Not long ago, my hubby and I were watching Big Little Lies on HBO. (Admit it. You were, too.) In one scene (during episode four, to be precise), Bonnie (Zoe Kravitz) was leading her yoga class through a very un-yoga-like routine that looked like a combination of kickboxing, aerobics and something a hipster might do in a trendy dance club on a Saturday night.
“What is that?” I said out loud. “I want to do that!”
As soon as the show ended, I prowled the Internet. Google quickly told me the graceful, groovealicious class was Nia, a yoga-cardio-dance workout that combines 52 official moves designed to gently and joyfully whip your body, mind and spirit into shape. A few keystrokes later, I found a local studio offering Nia (which stands for Neuromuscular Integrated Action), and I signed up for a class.
As I drove to the studio the next morning, I thought back on the few other dance classes I’ve attempted in my adult life: African dance, Latin dance, belly dance, even one ill-fated tap dance class. Thing is, I never danced as a kid — you know, that formative period when information is gathered and processed, when synapses are formed and can’t ever be unformed. (Okay, there was this one time when I was six, and I insisted I wanted to sign up for ballet. Which I did — but only long enough to get my hands on a tutu. As soon as that happened, I quit. Sorry, Mom and Dad.)
Besides the “grapevine” I learned watching Jane Fonda’s aerobics video circa 1982, my dance synapses simply never had the opportunity to form. So, despite my eagerness to try Nia, I was nervous. If my previous experiences were anything to go by, I’d spend the hour jogging in place in the back corner of the room, trying not to hurt anyone as I occasionally lunged in what was not necessarily the same direction as everyone else.
I couldn’t have been more wrong. The music started, and I did my best to follow the lovely, smiling instructor through a perfectly paced routine that engaged every part my body, from my fingers, wrists and toes to my core, quads and glutes. During most aerobics classes, I jump around feeling a little foolish. Nia choreography feels like pure, spontaneous dancing, with just enough jazz squares and cha-cha-chas thrown to give it a solid form and structure. There’s a serious emphasis on fun, too, as I discovered on St. Patrick’s Day when we did a freeform Irish jig with as many kicks, skips and high-steps as we could muster.
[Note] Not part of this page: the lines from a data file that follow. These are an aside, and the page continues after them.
First-principles data

- paraguanajuatite (bismuth(III) selenide): PBE+D3(BJ) bulk modulus 39 GPa; vs measured: bulk modulus 53 GPa (rhombohedral tetradymite, 300 K, high-pressure powder XRD)
- HfSi₅N₈ [Pm]: SevenNet-l3i5 (machine-learned potential) bulk modulus 199 GPa
- MgCdZn2Te4 [Pm]: PET-OMAD-S+D3(BJ) (machine-learned potential) bulk modulus 47 GPa
- LiBi [P4/mmm]: PET-OMAD-S (machine-learned potential) bulk modulus 38 GPa
- ordered Ga₀.₅Al₀.₅N [R3m], in the InAlN₂ lattice: PBE bulk modulus 81 GPa
- Al₄PAs₂Sb [R3m]: PBEsol bulk modulus 69 GPa
- ordered Hf₀.₅Zr₀.₅O₂ [P4̄m2]: PBEsol bulk modulus 199 GPa
- TaVC2 [P4/mmm], on the lattice of TaNbC2: PET-OMAD-S (machine-learned potential) bulk modulus 206 GPa
- L21 Co₂MnSb: LDA bulk modulus 199 GPa
- ordered Sn₀.₂₅Si₀.₇₅ [P4̄m2], in the GeSi₃ lattice: PBEsol bulk modulus 123 GPa
- Ba₂SnTiO₆ [Fm3̄m], external pressure of 3 GPa: r²SCAN+SOC bulk modulus 183 GPa
- Fe₂CoPt [Pmmm]: PET-OMat-S (machine-learned potential) (remark: doubtful: it relaxed to a cell whose proportions differ from the given one's by over 8%) bulk modulus 185 GPa
- Sc₃GaGe [Pm3̄m]: PET-OMAD-S (machine-learned potential) bulk modulus 64 GPa
- half-Heusler ScPdSb: PET-OMAD-S (machine-learned potential) bulk modulus 101 GPa
- w-BN [P63mc]: PBE bulk modulus 371 GPa; vs measured: bulk modulus 375 GPa (synchrotron powder diffraction in a diamond anvil cell to 66 GPa)
- CrMoO6 [P4/mmm]: PET-OMat-S (machine-learned potential) bulk modulus 115 GPa
- silver arsenide (Ag₃As) [Pm3̄m]: PET-OMAD-S (machine-learned potential) bulk modulus 105 GPa
- CdMgSSe [Pmm2]: PBE bulk modulus 49 GPa
- body-centered cubic niobium: PBE bulk modulus 173 GPa; vs measured: bulk modulus 169 GPa (bcc)
- WMo₂N₃ [Cm]: PET-OMAD-S (machine-learned potential) bulk modulus 355 GPa
- PdCo₃Ge₄ [Pm]: PET-OMat-S (machine-learned potential) bulk modulus 145 GPa
- vacancy-ordered double perovskite rubidium hexachlorozirconate [Fm3̄m]: r2SCAN bulk modulus 15 GPa
- Pt2NiCu3 [Cm]: EAM (force field) bulk modulus 170 GPa
- InAl₅P₆ [Cm]: GFN1-xTB (tight binding) bulk modulus 69 GPa
- SnSi₃C₂Ge₂ [P3m1]: GFN1-xTB (tight binding) bulk modulus 99 GPa
- lithium antimonide (Li₃Sb) [Fm3̄m], in the Li₃Bi lattice: SCAN (remark: doubtful: the result may have an error that comes from the set-up or the analysis) bulk modulus 27 GPa
- ordered Sc₀.₇₅Al₀.₂₅N [Pmmm]: PBEsol bulk modulus 220 GPa
- Cu2HOI [Pnma]: PBEsol bulk modulus 32 GPa
- Ge₃C [P4̄m2]: GFN1-xTB (tight binding) bulk modulus 96 GPa
- Sc₂InAlN₄ [P3m1]: PET-OMat-S (machine-learned potential) bulk modulus 140 GPa
- TiPdS₄ [P2/m], in the HfPdS₄ lattice: rVV10 bulk modulus 25 GPa
- Mg2TiGeO6 [R3]: MACE-MPA-0 (machine-learned potential) bulk modulus 158 GPa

We ran LDA on the (101) surface of CuO (P42/mmc) (15.1 Å film) (remark: doubtful: it includes the strain energy of another functional's geometry) and found that its surface energy is 0.94 J/m2. When Y<sub>3</sub>AlO<sub>6</sub>(010) surface (Cm) (film thickness 3.5 Å) is calculated with PET-OMAD-S (machine-learned potential), the surface energy is 0.95 J/m2. We ran SevenNet-l3i5 (machine-learned potential) on Mg<sub>2</sub>SnZnO<sub>4</sub>(110) surface (I4mm) (film thickness 4.3 Å) and found that its surface energy is 0.29 J/m2. We ran MACE-MPA-0 (machine-learned potential) on SrCuO<sub>2</sub>(001) surface (Cmcm) (film thickness 8.0 Å) and found that its surface energy is 0.77 J/m2.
Calculated properties

double perovskite La₂CoPtO₆, spins alternating (001) planes by DFT-HSE06 => magnetic moment per atom 0.00 μB per atom
CoInGe in P4/nmm by DFT-PBEsol => magnetic moment per atom 0.19 μB per atom
Ti₃SnO in Pm-3m by DFT-PBEsol => magnetic moment per atom 0.38 μB per atom
BaLa₂FeS₅ in I4/mcm, spins alternating (101) planes by revM06 => magnetic moment per atom 0.00 μB per atom
VPd₃ in P6₃/mmc by DFT-r2SCAN => magnetic moment per atom 0.32 μB per atom
VPdTe₄ in Cm by DFT-HSE06 => magnetic moment per atom 0.17 μB per atom
CoAu₅ in P4/mmm, +1.5% biaxial strain in the (001) plane by DFT (LDA) => magnetic moment per atom 0.28 μB per atom
NiPt₄Ag₃ in P3m1 by MS-B86bl (remark: doubtful) => magnetic moment per atom 0.17 μB per atom
Eu2O2Te in P-3m1 by PBEsol+SOC => magnetic moment per atom 2.50 μB per atom
Sr₂RuMnO₆ in P4/mbm by mBEEF => magnetic moment per atom 0.58 μB per atom
Cu₂Co₂TeO₆ in C2/m by DFT-PBEsol => magnetic moment per atom 0.51 μB per atom
MnZn₂InN in P4/mmm, on the lattice of MnCo2InN by vdW-DF2 => magnetic moment per atom 0.45 μB per atom
Sn₂MnTe₂F₂ in P-4m2 by HSEsol => magnetic moment per atom 0.00 μB per atom
Ti8CoZn3 in P4/mmm, +3% shear strain between [110] and [001] by DFT-r2SCAN => magnetic moment per atom 0.04 μB per atom
MnNiZn₄Cd₂ in P4/mmm by DFT-r2SCAN => magnetic moment per atom 0.44 μB per atom
K₅CoSeO₂ in P4/mmm by DFT-r2SCAN => magnetic moment per atom 0.22 μB per atom
MnPd5Si in P4/mmm by MS1 => magnetic moment per atom 0.59 μB per atom
VMo₃Se₆Te₂ in P3m1 by HSE06+D3(BJ) => magnetic moment per atom 0.08 μB per atom
CMn₂ in C2/m, spins 90° spiral by DFT-HSE06 => magnetic moment per atom 0.00 μB per atom
wurtz-kesterite Ag₂FeSiS₄, spins parallel by DFT (LDA) => magnetic moment per atom 0.50 μB per atom
NaNdO₂ in R-3m, at 9 GPa by optPBE-vdW => magnetic moment per atom 0.75 μB per atom
Mn2CrSiS6 in R3, on the lattice of Mn2CrGeS6 by DFT-r2SCAN => magnetic moment per atom 1.20 μB per atom
LiMgPdSn-type CrFeCoGe, -1.6% biaxial strain in the (001) plane by PBEsol+SOC => magnetic moment per atom 0.75 μB per atom [observed: unstrained CrFeCoGe (F-43m): saturation moment per atom = 0.75 μB (polycrystal, 5 K, M(H) in a PPMS)]
Fe₄PtPd in F-43m, spins up-up-down-down by AM05 => magnetic moment per atom 0.00 μB per atom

compound & symmetry & case & experimental value & method & remark & work function Φ [eV] \\
\hline
Mo4 S8 Se2 Ti1 & - & neutral Ti-on-Mo antisite (TiMo) (site 2 of 4) in a sheet, 30-atom host supercell & - & DFT-PBEsol & doubtful & 5.52 \\
C1 Ge3 Si3 Sn1 (010) & Amm2, orthorhombic & 12.3 Å thick film & - & DFT-PBEsol & - & 4.68 \\
Zr3RuRh2 & P-3m1 & (10-10) surface, 15.9 Å film & - & rMS-RPBEl & - & 3.48 \\
Cu1 Mg1 P1 (10-10) & P-62m, hexagonal & 5.4 Å thick film & - & DFT-PBEsol & - & 3.70 \\
Au1 Cu1 Ga2 La1 (110) & P4/nmm, tetragonal & 6.5 Å thick film & - & DFT-HSE06 & - & 3.75 \\
Ba6 Ni1 Sr8 (0001) & R-3, rhombohedral & 13.9 Å thick film & - & BEEF-vdW & - & 2.62 \\
Cu2 Pt3 (110) & P4/m, tetragonal & 12.9 Å thick film & - & DFT-r2SCAN & - & 4.92 \\
C4 Ta2 Ti1 W1 (100) & I-4m2, tetragonal & 4.4 Å thick film & - & DFT-r2SCAN & doubtful & 3.31 \\
As2 Au4 Ba1 (100) & C2/m, monoclinic & 8.0 Å thick film & - & HISS & - & 4.56 \\
Al1 Ga2 Sr2 (010) & C2/m, monoclinic & 4.6 Å thick film & - & SOGGA & - & 2.48 \\
Ba1 In1 Rh2 & - & film, in (10-10) orientation,, approximately 12 Å thick, indexed in the unit cell of the ordered structure & - & HSE12 & - & 2.89 \\
Mn & P63/mmc & (0001) surface, 15.9 Å film & Mn (I-43m): work function = 4.1 eV (photoelectric) & DFT-PBEsol & - & 5.16 \\
Hf5 In1 (110) & P4/mmm, tetragonal & 4.4 Å thick film & - & DFT-HSE06 & - & 4.07 \\
In1 S2 Te1 (11-20) & R-3m, rhombohedral & 13.2 Å thick film & - & DFT-r2SCAN & - & 4.78 \\
C6 Nb2 Sc3 Ta1 (010) & C2/m, monoclinic & 9.5 Å thick film & - & r²SCAN+SOC & - & 3.45 \\
Cs2 I6 Ta1 (111) & Fm-3m, cubic & 13.1 Å thick film & - & DFT-PBEsol & - & 3.88 \\
Hf3 Se6 Sn1 Te2 & - & As dopant on a Te site (AsTe) (next to 3 Hf) in a sheet, sublattice concentration 1/6 & - & DFT-HSE06 & doubtful & 5.95 \\
Cu2 Hf1 In1 (110) & Fm-3m, cubic & 8.9 Å thick film & - & BEEF-vdW & - & 4.68 \\
As1 Au1 Te1 (001) & C2/m, monoclinic & 19.7 Å thick film & - & DFT-HSE06 & - & 4.56 \\
Ti4Co & I4/m & (100) surface, 10.5 Å film & - & DFT-HSE06 & - & 3.75 \\
Pd7Ag2 & - & (10-11) film, about 11 Å thick ({311} on the underlying cubic axes), with Au for the outermost Ag & - & MS-B86bl & - & 4.93 \\
PdZn5 & Cmmm & (010) surface, 17.3 Å film & - & DFT-r2SCAN & - & 4.52 \\
Rh2 Ta1 (010) & Cmmm, orthorhombic & 6.0 Å thick film & - & optB88-vdW & - & 4.59 \\
As1 Ca1 Pt1 (11-20) & P-6m2, hexagonal & 8.4 Å thick film & - & DFT-PBEsol & - & 3.94 \\
Al3 Ir1 La1 (100) & I4mm, tetragonal & 6.4 Å thick film & - & vdW-DF-C09 & - & 3.53 \\
Al1 La2 Pd6 & - & film, in (10-10) orientation,, ~10 Å thick, indexed on the ordered crystal's axes, outermost La replaced by Y & - & DFT-r2SCAN & - & 3.64 \\
O4 Sc4 Se4 Ti1 (001) & C2/m, monoclinic & 16.2 Å thick film & - & DFT-r2SCAN & - & 5.08 \\
Ta2AlC MAX phase & P63/mmc & (10-10) surface, 13.3 Å film & - & DFT-HSE06 & - & 4.22 \\
Cu1 In2 La1 (001) & Cmcm, orthorhombic & 10.9 Å thick film & - & DFT-HSE06 & - & 4.07 \\
Ga1 Ir1 La1 Y1 (010) & Amm2, orthorhombic & 8.3 Å thick film & - & DFT-r2SCAN & - & 2.76 \\
Ag1 In5 La6 & - & film, in (010) orientation,, roughly 8 Å in thickness, a {110} face of the cubic parent, outermost indium substituted with gallium & - & DFT-PBEsol & - & 3.30 \\
S1 Se2 Sn2 Te1 (110) & Imm2, orthorhombic & 10.9 Å thick film & - & DFT-PBEsol & - & 4.88 \\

formula & case & functional & remark & mean magnitude of the ¹⁷O quadrupolar coupling constant C_Q over the 8 sites coordinated by 2 In and 1 Ga [MHz] & size of the quadrupole coupling C_Q of ¹⁷O (mean over the 5 sites where it's bonded to 2 In, 1 Ga and 1 Zn) [MHz] & size of the quadrupole coupling C_Q of ¹⁷O (mean over the 3 sites where it's bonded to 3 In) [MHz] & mean magnitude of the ¹⁷O quadrupolar coupling constant C_Q over the 3 sites coordinated by 1 In and 2 Ga [MHz] & size of the quadrupole coupling C_Q of ¹⁷O (mean over the 4 sites where it's bonded to 1 In, 1 Ga and 1 Zn) [MHz] & size of the quadrupole coupling C_Q of ¹⁷O (mean over the 16 sites where it's bonded to 1 In, 1 Ga and 2 Zn) [MHz] \\
\hline
amorphous form of InGaZnO4 & O atom (of those within 4 Å) whose 1s level changes most at interstitial H (charge -1) & HSE06 on r2SCAN geometries & such values missed their lab check; a learned potential made the glass; some sites aren't minima in HSE06; some sites include a lasting rearrangement of the glass; most sites probably have a lower form & 4.81 & 3.48 & 5.45 & 5.16 & 4.29 & 2.60 \\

Simulation summary

| compound | space group | case | theory | remark | {001} Wulff area fraction [%] |
|---|---|---|---|---|---|
| tetragonal PbGe₃ | P-4m2, No. 115 | - | r2SCAN+rVV10 | with most of the surface rearranged | 0.5 |
| tetragonal palladium sulfide | - | - | r2SCAN+rVV10 | - | 0.0 |
| tetragonal PbSi₃ | P-4m2, No. 115 | face: (0 0 1) | r2SCAN | with most of the surface rearranged | 4.2 |
| tetragonal In₂SbAs | I-42d, No. 122 | - | r2SCAN+rVV10 | - | 1.4 |
| tetragonal V₇In | I4/mmm, No. 139 | face: (0 0 1) | PBEsol | - | 18.9 |
| tetragonal Cu₂SeCl | I-42d, No. 122 | - | r2SCAN | with most of the surface rearranged | 0.0 |
| BaCu8P4 | I4/m | - | r2SCAN | - | 0.8 |
| tetragonal Na₄USe₅ | I4/m, No. 87 | - | r2SCAN | - | 29 |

Crystal & Space group & Theory & Energy of formation [eV/atom] \\
\hline
intermetallic NbNi2Al & P4/mmm & MS-B86bl & -0.45 \\
calcium indium arsenide CaIn2As2 & R-3m & r2SCAN-L & -0.73 \\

Calculated properties

orthorhombic platinum tetrafluoride [Fdd2, No. 43]; DFT-HSE06; computed direct band gap 3.407 eV
rhombohedral As1 In1 Se1 Zn1 [R3m, No. 160]; r2SCAN-L; conduction-band effective mass 0.05 m_e
trigonal Al6 As1 N5 [P31m, No. 157]; AFQMC; atomization energy per atom 5.357 eV/atom
ZrNbSb [I4/mmm], +1% biaxial strain in the (100) plane; DFT-PBEsol; cell volume per atom 20.7 Å³ per atom
trigonal Mg6 O5 Se1 [P31m, No. 157]; DFT-PBEsol; average lattice thermal conductivity at 300 K 12.73 W/mK; in-plane (⊥ c) lattice thermal conductivity at 300 K 11.65 W/mK; lattice thermal conductivity in the c direction at 300 K 14.89 W/mK; direction-averaged lattice contribution to the thermal conductivity at 300 K with every element isotopically pure 13.28 W/mK
BaAl2O4 [Ama2], -1% biaxial strain in the (001) plane; rigid-ion Morse (force field); cell volume per atom 14.4 Å³ per atom [experimental value: unstrained BaAl2O4 (P6322): volume 14.88 Å³/atom (diffraction)]
tetragonal Ni3 V2 [I4/mmm, No. 139]; PET-OMat-S (machine-learned potential); elastic modulus C44 121.8 GPa; ν_VRH 0.320; longitudinal wave speed cL in a polycrystal 6.140 km/s; polycrystalline shear wave velocity 3.158 km/s; θD from elastic constants 464.9 K
Ba4YLu3O10 [C2]; DFT-r2SCAN; Γ-point frequency of the computational cell's topmost phonon branch 652.1 cm-1; ΔH_mix relative to Ba2Lu2O5 (Ima2) and Ba2Y2O5 (Ima2) -2.396 meV per atom
monoclinic Mn5 S4 Se1 [Cm, No. 8]; DFT-PBEsol (remark: not the ground state); minimum optical phonon frequency ω_min at the Γ point (imaginary modes negative) 54.44 cm-1
BaCaIn2Al2Te8 [P422]; DFT-r2SCAN (remark: without LO-TO splitting); highest-frequency Γ mode without LO–TO splitting 323 cm-1
orthorhombic As2 B5 P1 Sb2 [Imm2, No. 44]; DFT-PBEsol; minimum optical phonon frequency ω_min at the Γ point (imaginary modes negative) 106.3 cm-1
tetragonal La1 Mg1 Pd1 Si2 [I-4m2, No. 119]; DFT-r2SCAN; bulk resistivity × MFP, c direction 23.59 10⁻¹⁶ Ω m²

First-principles data

TiNbNi6 in Pmm2, (021) surface, no spin by r2SCAN → surface energy 2.54 J/m2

compound  case  theory  remark  +1/0 trap level above the valence band edge of amorphous InGa3Zn2O8 [eV]
V_O–2F complex near the interface of a-HfO2 on a-InGa3Zn2O8  1.0 Å into the a-HfO2 from interface 1  HISS  one site in one model; one charge is only metastable; the glass itself may hold the carrier; the same calculation in HSE06 missed its lab check  0.48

Basically, there are plenty of moments in Nia when Anything Goes — and when the music’s pulsing through the speakers and the sweat’s beading on my forehead, it’s exuberant, energizing and empowering.
Right now, perhaps more than ever, Nia is exactly what I need. First, it’s a welcome change from my daily exercise routine: I hike (left, right, left, right). I use the treadmill (left, right, left, right). I lift weights (up, down, up, down). I do squats (up, down, up, down). You get the picture. If I ever make a move that’s lateral, let alone diagonal or, God forbid, circular, it’s because I’ve tripped and I’m trying to break my fall. During Nia, I intentionally moved my body sideways, backwards and in circles. I love it. And so far, I haven’t hurt anyone in the process.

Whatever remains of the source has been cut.